UN to press for Sri Lankan access

UN Secretary-General Ban Ki-moon is to press Sri Lanka to ensure unrestricted access by aid agencies to displaced people in the north of the country.

Mr Ban said more than 300,000 people who had fled the fighting between Tamil Tiger rebels and government forces were in need of food, water and sanitation.

He is the first senior world figure to visit since the government said it had ended the 26-year insurgency this week.

Mr Ban said it was extremely important to initiate talks with minority groups.

A BBC correspondent travelling with him says he will later urge the Sri Lankan government to win the peace as well as the war.

'Humbled'

On Saturday, the UN secretary-general saw at first-hand the main government-run camp for refugees at Manik Farm, near Vavuniya, where an estimated 220,000 displaced people are being held.

"I was humbled by what I saw," he told reporters afterwards.
Humanitarian agencies complain that access to the refugees has been restricted and that the distribution of aid has been hampered by a ban on vehicles from the UN and other groups.

The government says it needs more time to find any Tamil Tiger members hiding in the camps, and is suspicious of some agencies which it has accused of helping the rebels. It plans to resettle most refugees with six months.

"We will try to work hard to keep that promise realised," Mr Ban said. "They need to be resettled as soon as possible."

"There clearly seem to be some limitations in [the camp's] capacity."

Mr Ban will later fly over the conflict zone where the military declared a final victory over the Tamil Tigers, before holding talks with President Mahinda Rajapaksa at his residence in Kandy.
On the plane to Sri Lanka, the UN chief said his first priority would be "unimpeded access to the sites of the displaced by international, humanitarian organisations, including the United Nations."
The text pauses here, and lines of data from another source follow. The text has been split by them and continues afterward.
Calculated properties

Formula, Symmetry, Case, Theory, Remark, Result
O-site Cl dopant in a-InGaZnO₄ (3 K/ps quench), -, "at an O site originally bonded to Ga at 1.88 Å, Zn at 2.02 Å, Zn at 2.10 Å, In at 2.29 Å", DD-PBE0, a learned potential made the glass; not checked against measurements; one site in one model; includes a lasting rearrangement of the glass, "reaction energy E_r for occupying the vacant O site from ½Cl₂ (charge state going from 0 to +1, electron chemical potential at the CBM, negative if downhill) -1.84 eV; reaction energy E_r for occupying the vacant O site from ½Cl₂ (charge state going from +2 to +1, electron chemical potential at the CBM, negative if downhill) -2.23 eV"
quartz (silicon dioxide), "P3₂21, No. 154", "phosphorus substitutional on silicon (P_Si), net spin 1 μB at charge 0 and 0 μB at charge -1, in a metastable form at charge -1", r2SCAN, one charge is never the lowest (negative U), mass-weighted displacement ΔQ between charge states 0 and -1 2.61 amu^½ Å; largest atomic displacement between the 0 and -1 charge states 0.25 Å
pristine Ru(0001), -, "reaction MoO2Br2 → MoOBr2* + O*, 1.01 nm² cell", rev-vdW-DF2//r2SCAN+rVV10, r2SCAN+rVV10 missed its lab check on barriers; a higher saddle may lie on the way; a lower path may exist; a structure isn't fully relaxed; the adsorbed molecule has a nearly broken bond, activation barrier relative to the adsorbed state 1.43 eV
"Mo(110), with half a layer of O in threefold hollows (2×1)", -, "C atom (bonded to H and 2 N; C-N 1.33 Å) of intact adsorbed 1,2,4-triazole, coverage 0.89 per nm²", r2SCAN+rVV10, -, C–H bond length 1.08 Å; vertical position with respect to the top non-H surface atom prior to adsorption 3.1 Å
bare monoclinic HfO2(-111), -, "O atom (bonded to H and C, and to Hf of the surface; donating an H bond to O) of intact adsorbed MeOH, coverage 0.76 per nm²", PBEsol ΔSCF on r2SCAN+rVV10 geometries, not checked against measurements, O 1s BE shift from O bonded to H and C in methanol vapor -1.24 eV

{"compound": "TaNb2Si2", "space_group": "#127", "method": "PBEsol", "cell volume per atom [Å³ per atom]": 15.5}
{"compound": "Cs4PbGe3Sb4", "space_group": "#8", "method": "r2SCAN", "cell volume per atom [Å³ per atom]": 38.4}
{"compound": "CaNi3PdGa6", "space_group": "#38", "method": "r2SCAN", "cell volume per atom [Å³ per atom]": 15.2}
{"compound": "stannite Cu2CdGeSe4", "space_group": "I-42m", "method": "MACE-MPA-0 (machine-learned potential)", "cell volume per atom [Å³ per atom]": 24.0}
{"compound": "NaCuZrTe3", "space_group": "#62", "method": "PBEsol", "cell volume per atom [Å³ per atom]": 26.4}
{"compound": "FeTi2Si2", "space_group": "P4/mbm", "method": "MACE-MPA-0 (machine-learned potential)", "cell volume per atom [Å³ per atom]": 13.9}
{"compound": "Rb2AgCoCl6", "space_group": "P-3m1", "method": "HSE06", "cell volume per atom [Å³ per atom]": 28.9}
{"compound": "RbAu3Se2", "space_group": "#164", "method": "PBEsol", "cell volume per atom [Å³ per atom]": 28.0, "experiment": "volume 28.17 Å³/atom (diffraction)"}
{"compound": "Pb3S2Te", "space_group": "#15", "method": "r2SCAN", "cell volume per atom [Å³ per atom]": 29.4}
{"compound": "cubic potassium fluorogermanate", "method": "r²SCAN+D3(BJ)", "cell volume per atom [Å³ per atom]": 14.7, "experiment": "K2GeF6 (P-3m1): volume 14.13 Å³/atom (diffraction)"}
{"compound": "PtTaNbS4Se2", "space_group": "#8", "method": "LDA", "cell volume per atom [Å³ per atom]": 18.8}
{"compound": "Cd4HgTeSSe3", "space_group": "#6", "method": "r2SCAN", "cell volume per atom [Å³ per atom]": 29.5}
{"compound": "BiYO3", "space_group": "#33", "method": "PBEsol", "cell volume per atom [Å³ per atom]": 15.1}
{"compound": "Cs2PdH6", "space_group": "#225", "method": "r2SCAN", "cell volume per atom [Å³ per atom]": 20.3}
{"compound": "Ag2SiSeTe2", "space_group": "#36", "method": "PBEsol", "cell volume per atom [Å³ per atom]": 27.3}
{"compound": "Ru4RhAl5", "space_group": "#83", "method": "PBEsol", "cell volume per atom [Å³ per atom]": 13.2}
{"compound": "BaNiSnGe2", "space_group": "#107", "method": "SevenNet-0 (machine-learned potential)", "cell volume per atom [Å³ per atom]": 22.5}
{"compound": "Lu4C3", "space_group": "#220", "method": "HSE06", "cell volume per atom [Å³ per atom]": 15.9}
{"compound": "WMoS2Te2", "space_group": "#10", "method": "r²SCAN+D3(BJ)", "cell volume per atom [Å³ per atom]": 21.5}
{"compound": "CaNi2Ga2", "space_group": "#69", "method": "PBEsol", "cell volume per atom [Å³ per atom]": 16.2}
{"compound": "Mn2CoS2O4", "space_group": "Cm", "method": "rVV10", "cell volume per atom [Å³ per atom]": 13.1}
{"compound": "Nb8Au", "space_group": "#139", "method": "PET-MAD-S 1.6 (machine-learned potential)", "cell volume per atom [Å³ per atom]": 18.1}
{"compound": "K4LiAg3Se4", "space_group": "#121", "method": "PET-MAD-S 1.6 (machine-learned potential)", "cell volume per atom [Å³ per atom]": 25.9}
{"compound": "InAt3", "space_group": "#12", "method": "rVV10", "cell volume per atom [Å³ per atom]": 43.0}
{"compound": "Na3GaH6", "space_group": "#225", "method": "PET-OMAD-S (machine-learned potential)", "cell volume per atom [Å³ per atom]": 11.7}
{"compound": "Mn4Co8Pb3Sb", "space_group": "Pm-3m", "method": "r2SCAN", "cell volume per atom [Å³ per atom]": 13.8}
{"compound": "Hf6PdSb", "space_group": "#200", "method": "r²SCAN-L", "cell volume per atom [Å³ per atom]": 20.7}
{"compound": "Ti2V6C4AsP3", "space_group": "#8", "method": "PBEsol", "cell volume per atom [Å³ per atom]": 11.3}
{"compound": "Nb3Co2RuSi3", "space_group": "Amm2", "method": "MACE-MPA-0 (machine-learned potential)", "cell volume per atom [Å³ per atom]": 13.9}
{"compound": "In5GaAl4P6Sb4", "space_group": "#8", "method": "PBEsol", "cell volume per atom [Å³ per atom]": 26.2}
{"compound": "K2AuI3Br2", "space_group": "#2", "method": "r2SCAN", "cell volume per atom [Å³ per atom]": 38.7}
{"compound": "Mg2Ge2SbAs3", "space_group": "#5", "method": "PBEsol", "cell volume per atom [Å³ per atom]": 26.1}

Computed values

compound; case; method; remark; ΔEr (products adsorbed on the surface) [eV]
clean Ru(0001); "reaction C2H5S* → C2H5* + S* at a full inhibitor layer of ethanethiol (bound by EtSH → C2H5S* + ½ H2; 6.3 per nm²), 1.57 nm² cell"; RPBE//r2SCAN+rVV10; "r2SCAN+rVV10 missed its lab check on layers' densities and losses; the products may lie far above their lowest places"; 0.33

Calculated properties

SrCa₂YPt (P2/m, monoclinic), W_Sr center, 1 out of 6 by DFT-LDA (remark: doubtful: it includes the strain energy of another functional's geometry) => substitution energy 3.98 eV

Mr Ban said he would also appeal to Mr Rajapaksa to open political reconciliation talks between the majority Sinhalese and the Tamil minority.
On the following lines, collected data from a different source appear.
Simulation summary

- Pt<sub>4</sub>Si<sub>3</sub>Ge<sub>5</sub> (P-43m): TPSS (remark: doubtful) energy relative to the composition-weighted average of PtSi<sub>2</sub> and PtGe<sub>2</sub> in their Fm-3m forms 28.39 meV per atom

Calculated properties

When IrAuS$_{2}$ (R$\bar{3}$m) is calculated with PET-OMat-S (machine-learned potential), the bulk modulus K is 113 GPa.

When Pt$_{2}$SOTe$_{2}$ (Cm) is calculated with HSE12, the calculated E$_{gap}$ is 0.00 eV.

* La2Rh5Ga2Sn [P4/mbm]: DFT (r2SCAN) mean Bader basin volume (La) 19.4 Å³, mean Bader basin volume (Rh) 19.5 Å³, mean Bader basin volume (Ga) 12.2 Å³, mean Bader basin volume (Sn) 20.0 Å³
* ZnSbI [Cmcm, no. 63]: hybrid DFT (HSE06) theoretical band gap 1.20 eV
* IrNiHfMg [F-43m, no. 216]: DFT (r2SCAN) reflectance (450 nm) 36 %, reflectance (550 nm) 34 %, reflectance (633 nm) 45 %, reflectance (650 nm) 48 %
* ScInCrF6 [C2]: r2SCAN+U mean spins with what they induce (Cr) 4 μB
* Ir4CaGe6 [I-42m, no. 121]: DFT (r2SCAN) field gradient Vzz (Ca) 4.44 ×10²¹ V/m², field gradient's asymmetry (Ca) 0.00, quadrupole coupling size (Ca) 4.38 MHz, highest NQR line (Ca) 0.938 MHz
* Sn3Rh9Ho3Si2 [P-62m, no. 189]: DFT (r2SCAN) bulk modulus 170 GPa
* C10H12MnN2O6 [C2/c]: r2SCAN+rVV10 mean electron mass 3.80 electron masses
* LaLiOS [P4/nmm, no. 129]: r2SCAN with spin–orbit coupling valence split off energy 0.13 eV, valence spin splitting 0.00 meV, valence spin splitting coefficient α 0.00 eV Å, conduction spin splitting 0.00 meV, conduction spin splitting coefficient α 0.00 eV Å
* WO2F [Pc, no. 7]: r2SCAN+U bulk over shear modulus 1.04, longitudinal sound speed 4.98 km/s, transverse sound speed 3.24 km/s, mean sound speed 3.55 km/s, Debye temperature 433 K, minimum lattice thermal conductivity 1.1 W/(m K)
* CrBeNaTe3 [Cmcm, no. 63]: r2SCAN+rVV10 volume 25.0 Å³ per atom
* ZrSnO4 [Cmmm]: r2SCAN shifted to the HSE06 gap refractive index at long wavelengths 1.99, electronic permittivity 3.97, refractive index at 589 nm 2.03, birefringence at long wavelengths 0.116, birefringence at 589 nm 0.120, Abbe number 38
* CdReO4I [C2/m]: DFT (r2SCAN) mean Bader basin volume (Cd) 16.8 Å³, mean Bader basin volume (Re) 12.4 Å³, mean Bader basin volume (O) 18.0 Å³, mean Bader basin volume (I) 47.5 Å³
* PdCo2Zr2Hf5 [P4/mbm, no. 127]: DFT (r2SCAN) states at the Fermi level per eV per atom of its element (Hf 5d) 0.82, states at the Fermi level per eV per atom of its element (Zr 4d) 1.43, states at the Fermi level per eV per atom of its element (Co 3d) 0.37, states at the Fermi level per eV per atom of its element (Pd 4d) 0.33
* SnRh5Mg6 [Immm, no. 71]: DFT (r2SCAN) mean Bader basin volume (Mg) 5.3 Å³, mean Bader basin volume (Rh) 26.0 Å³, mean Bader basin volume (Sn) 25.6 Å³
* AlGa14In [Amm2, no. 38]: DFT (r2SCAN) interband ε2 (3 eV) 4.4, interband ε2 (5 eV) 0.89
* Mg5Hg3 [P63/mcm]: DFT (r2SCAN) colour CIELAB (L*) 91, colour CIELAB (a*) 0.00, colour CIELAB (b*) -1, colour CIELAB (C*) 1
* Cs3P6N11 [P4_132, no. 213]: DFT (r2SCAN) field gradient Vzz (P) 4.54 ×10²¹ V/m², field gradient's asymmetry (P) 0.74
* La3Al2Ge2 [Immm]: DFT (r2SCAN) elastic constant (C11) 150 GPa, elastic constant (C12) 42.1 GPa, elastic constant (C13) 26.9 GPa, elastic constant (C22) 98.6 GPa, elastic constant (C23) 39.3 GPa, elastic constant (C33) 137 GPa
* LiBa2Fe2N3 [C2/c]: hybrid DFT (HSE06) theoretical least direct gap 1.60 eV
* Rb6SbO5Cl [F-43m, no. 216]: DFT (r2SCAN) r2SCAN gap without the coupling 1.52 eV
* In3PtPd2Sc3 [P-62m, no. 189]: DFT (r2SCAN) plasma frequency 3.41 eV, rms Fermi velocity 3.07 ×10⁵ m/s, resistivity times mean free path 15.5 ×10⁻¹⁶ Ω m², lowest plasma frequency 2.95 eV, highest plasma frequency 4.19 eV, resistivity times mean free path along best axis 10.2 ×10⁻¹⁶ Ω m²
* Ce3CI5 [P-1]: r2SCAN+U electrons per atom (filled shells, Ce 5d) 2.0, electrons per atom (filled shells, Ce 4f) 1.2, band centre from the valence band top (filled shells, Ce 4f) -1.42 eV, electrons per atom (filled shells, C 2p) 3.0, electrons per atom (filled shells, I 5p) 5.2, band centre from the valence band top (filled shells, I 5p) -4.03 eV
* Mn4Y3CaO12 [Pm, no. 6]: r2SCAN+U states at the Fermi level 0.072 per eV per atom
* PtTa2Se2S4 [C2/m, no. 12]: r2SCAN+rVV10 field gradient Vzz (Ta) 11.9 ×10²¹ V/m², field gradient's asymmetry (Ta) 0.97, quadrupole coupling size (Ta) 909 MHz, highest NQR line (Ta) 175 MHz, field gradient Vzz (Se) 14.1 ×10²¹ V/m², field gradient's asymmetry (Se) 0.82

{"formula": "trigonal SrTmInBr6", "sg": "#163", "xc": "DFT-HSE06", "remark": "4f levels left out", "calculated Eg [eV]": 3.92}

Task: estimate the PET-OMAD-S (machine-learned potential) result for HgScAu2Si2 (P-6m2) (+1.5% isotropic strain within the (0001) plane).
Answer: atomic volume 18 Å³/atom

Q: What does rVV10 give for As4Te5 (P2_1/m)?
A: The atomic volume is 34 Å³/atom.

Q: What does r²SCAN give for Al2STe2 (Imm2)?
A: The atomic volume is 30 Å³/atom.

Q: What does GGA-PBEsol give for Ge2Si (I4_1/amd)?
A: The atomic volume is 22 Å³/atom.

Q: What does PET-OMAD-S+D3(BJ) (machine-learned potential) give for CsNaK4I6 (C2/m)?
A: The atomic volume is 40 Å³/atom.

Task: estimate the r²SCAN result for MnPdNi4 (F-43m) (remark: doubtful).
Answer: atomic volume 12 Å³/atom

Task: estimate the TM result for PdTeSe (P3m1).
Answer: atomic volume 22 Å³/atom

Q: What does DFT-LDA give for ScAgSe2 (R3m) (under uniaxial strain of +3% in the [0001] direction)?
A: The atomic volume is 22 Å³/atom.

Q: What does rigid-ion Morse (force field) give for geikielite (magnesium titanate) (R-3) (+2% isotropic strain within the (11-20) plane)?
A: The atomic volume is 11 Å³/atom.
In experiments on unstrained MgTiO3 (R-3), the volume is 10.26 Å³/atom (diffraction).

Task: estimate the TM result for GaAl3P2As2 (Amm2) (under an applied pressure of 2 GPa).
Answer: atomic volume 21 Å³/atom

Task: estimate the r2SCAN-L result for Sr2AgGa (Fm-3m).
Answer: atomic volume 29 Å³/atom

Q: What does r2SCAN+rVV10 give for ScNi3B2 (P6/mmm)?
A: The atomic volume is 10 Å³/atom.

Q: What does PBEsol+D3(BJ) give for K2BeO2 (I4/mmm)?
A: The atomic volume is 17 Å³/atom.

Q: What does HSE give for AuPd (P3m1)?
A: The atomic volume is 16 Å³/atom.

Q: What does SevenNet-0+D3(BJ) (machine-learned potential) give for Na2Al2S3Te (C2)?
A: The atomic volume is 23 Å³/atom.

Task: estimate the MS0 result for HfTiN2O (I4mm).
Answer: atomic volume 16 Å³/atom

"It's time for Sri Lankans to heal the wounds and unite without regards for religious and ethnic identity," he added.

Without a political settlement that gives Tamils real rights, UN officials believe the fighting will begin anew, says the BBC's Laura Trevelyan, who is travelling with Mr Ban.
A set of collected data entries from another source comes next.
According to PBE, titanium substituting for niobium (Ti_Nb) (site 4 of 4) in Nb6AsP5 (C2, #5) (5.56% Ti-doped) has a calculated E_LUMO − E_HOMO of 0.000 eV.
At the r2SCAN level, a (11-20)-oriented Na2PdC2 surface (P-3m1, #164) (6.7 Å slab) shows a surface formation energy of 0.51 J/m2.
According to PET-OMAD-S+D3(BJ) (machine-learned potential), α-quartz silica (P3221, #154) has a volume per atom of 12.3 Å^3/atom. In the lab, SiO2 (P3221) shows a volume of 12.56 Å³/atom (diffraction).
At the vdW-DF-C09 level, carbon (R-3m, #166) shows a volume per atom of 8.7 Å^3/atom. When C (Fd-3m) is measured, the volume is 5.67 Å³/atom (323 K, diffraction).
According to PET-OMAD-S (machine-learned potential), AgCu (R-3m) has a lowest optical phonon frequency at Γ (imaginary shown as negative) of 104.7 cm-1.
At the HSE06@PBE level, GaAlAsP (Cm) shows a calculated smallest direct gap of 2.373 eV.
At the PBE level, Al4AsP3 (P-43m, #215) shows a Vickers hardness (empirical model) of 6.832 GPa, a speed of sound (longitudinal, polycrystalline) of 7.225 km s⁻¹, a polycrystalline shear wave velocity of 4.121 km s⁻¹ and a Debye temperature ΘD from the average sound velocity of 490.5 K.
According to HSE06@PBE, a (11-20)-oriented sodium bismuth sulfide surface (R-3m, #166) (6.0 Å slab) has a calculated band gap of 1.01 eV. Experimentally, NaBiS2 (alloy, Fm-3m) has a band gap of 1.4 eV (nanostructure, optical absorption).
Simulation summary

We ran r²SCAN+rVV10 on LiCdBO3 in P-1, triclinic and found that its formation energy per atom is -2.17 eV atom⁻¹.

When RbY3Pt8 in R3m, rhombohedral is calculated with PBEsol, the magnetization M is 0.00 Bohr magnetons per atom.

When NiZnSb in F-43m is calculated with PBEsol, the calculated Eg is 0.00 eV.

When HfFeSi in Pnma, orthorhombic is calculated with r2SCAN, the maximum local magnetic moment is 2.25 μ_B, the μ_0M_s is 0.52 T and the absolute value of the spin polarization at EF is 70 %.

Calculated properties

Within PBE+D3, melilite-type Ca2ZnSi2O7 is found to have an electronic part of the relative permittivity (ε_el) of 3.06.
tetragonal silver indium sulfide was studied in DFT-PBEsol, where its enthalpy of formation equals -0.43 eV atom⁻¹.
Within vdW-DF2, scheelite-type lead molybdate is found to have an atomic volume of 16.3 Å³ per atom. In experiments on it, the volume is 14.88 Å³/atom (diffraction).
rock-salt calcium sulfide (Fm-3m, No. 225) was studied in HSEsol, where its atomic volume equals 22.5 Å³ per atom. In the lab, it shows a volume of 23.03 Å³/atom (diffraction).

| Compound | Space group | System | Method | Mean electron effective mass [m_e] |
|---|---|---|---|---|
| tungsten triselenide | P4/ncc | - | PBEsol | 0.32 |
| InCdScO4 | Imma | +3% uniaxial strain along [100] | LDA | 0.24 |
| berlinite (AlPO4) | P3121 | at 5 GPa | PBEsol | 0.48 |
| W2S3Se | - | sheet, -1.5% uniaxial strain along a shortest lattice vector | GFN1-xTB (tight binding) | 0.44 |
DFT results

Q: What does HSE give for a sheet of Mo2SSe2Te?
A: The computed widest band gap in the vicinity of the Fermi level is 1.903 eV and the computed electronic gap between occupied and empty levels is 1.903 eV.

Task: estimate the MACE-MPA-0 (machine-learned potential) result for rhombohedral Zn₃CdO₈ (space group #148).
Answer: average volume per atom 10.9 Å^3/atom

r²SCAN run on TiRh5Ga2 (space group I4/mmm) finished: elastic constant (C11) = 350 GPa, elastic constant (C12) = 146 GPa, elastic constant (C13) = 194 GPa, elastic constant (C33) = 305 GPa, elastic constant (C44) = 144 GPa, elastic constant (C66) = 126 GPa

Calculations on V substituting for Nb in TiNbAlC in P-3m1 (25% V) with GGA-PBEsol yield a lattice constant a of 3.039 Å, a lattice constant c of 13.66 Å, a mean distance from the doped site to its 3 nearest neighbours of 2.034 Å and a change in volume per atom of -2.402 %.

Computed values

* BaVO₂H (P4/mmm): sX-LDA magnetic moment per atom 0.4 Bohr magnetons per atom
* Co₃IrNi₂ (P2/m): LDA (VWN) magnetic moment per atom 1.1 Bohr magnetons per atom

Senior UN officials acknowledge there is a risk that Mr Ban's visit could be used by the Sri Lankan govt to give international approval to its victory, our correspondent says.

Mr Ban told the BBC this would not happen, and that he was here to convey the concern of the international community.

Sri Lanka officially announced an end to the war this week, after its troops took the last segment of land held by the rebels and had killed the Tamil Tiger leadership, including its chief, Velupillai Prabhakaran.

War toll

It is thought at least 80,000 people have been killed in the war.

The UN says 7,000 civilians have died since January alone, although the government disputes this figure.

At a rally before Mr Ban arrived, Mr Rajapaksa dismissed any attempt to take him to an international war crimes court.

"There are some who tried to stop our military campaign by threatening to haul us before war crimes tribunals.

"I am not afraid. The strength I have is your support. I am even ready to go to the gallows on your behalf."

In the first official statement on casualties among the government forces, Defence Secretary Gotabaya Rajapaksa said more than 6,200 security personnel were killed and almost 30,000 wounded in the final three years of the war.

There are no official figures for the number of Tamil Tiger rebels killed in the civil war, although estimates vary from between 15,000 and more than 22,000.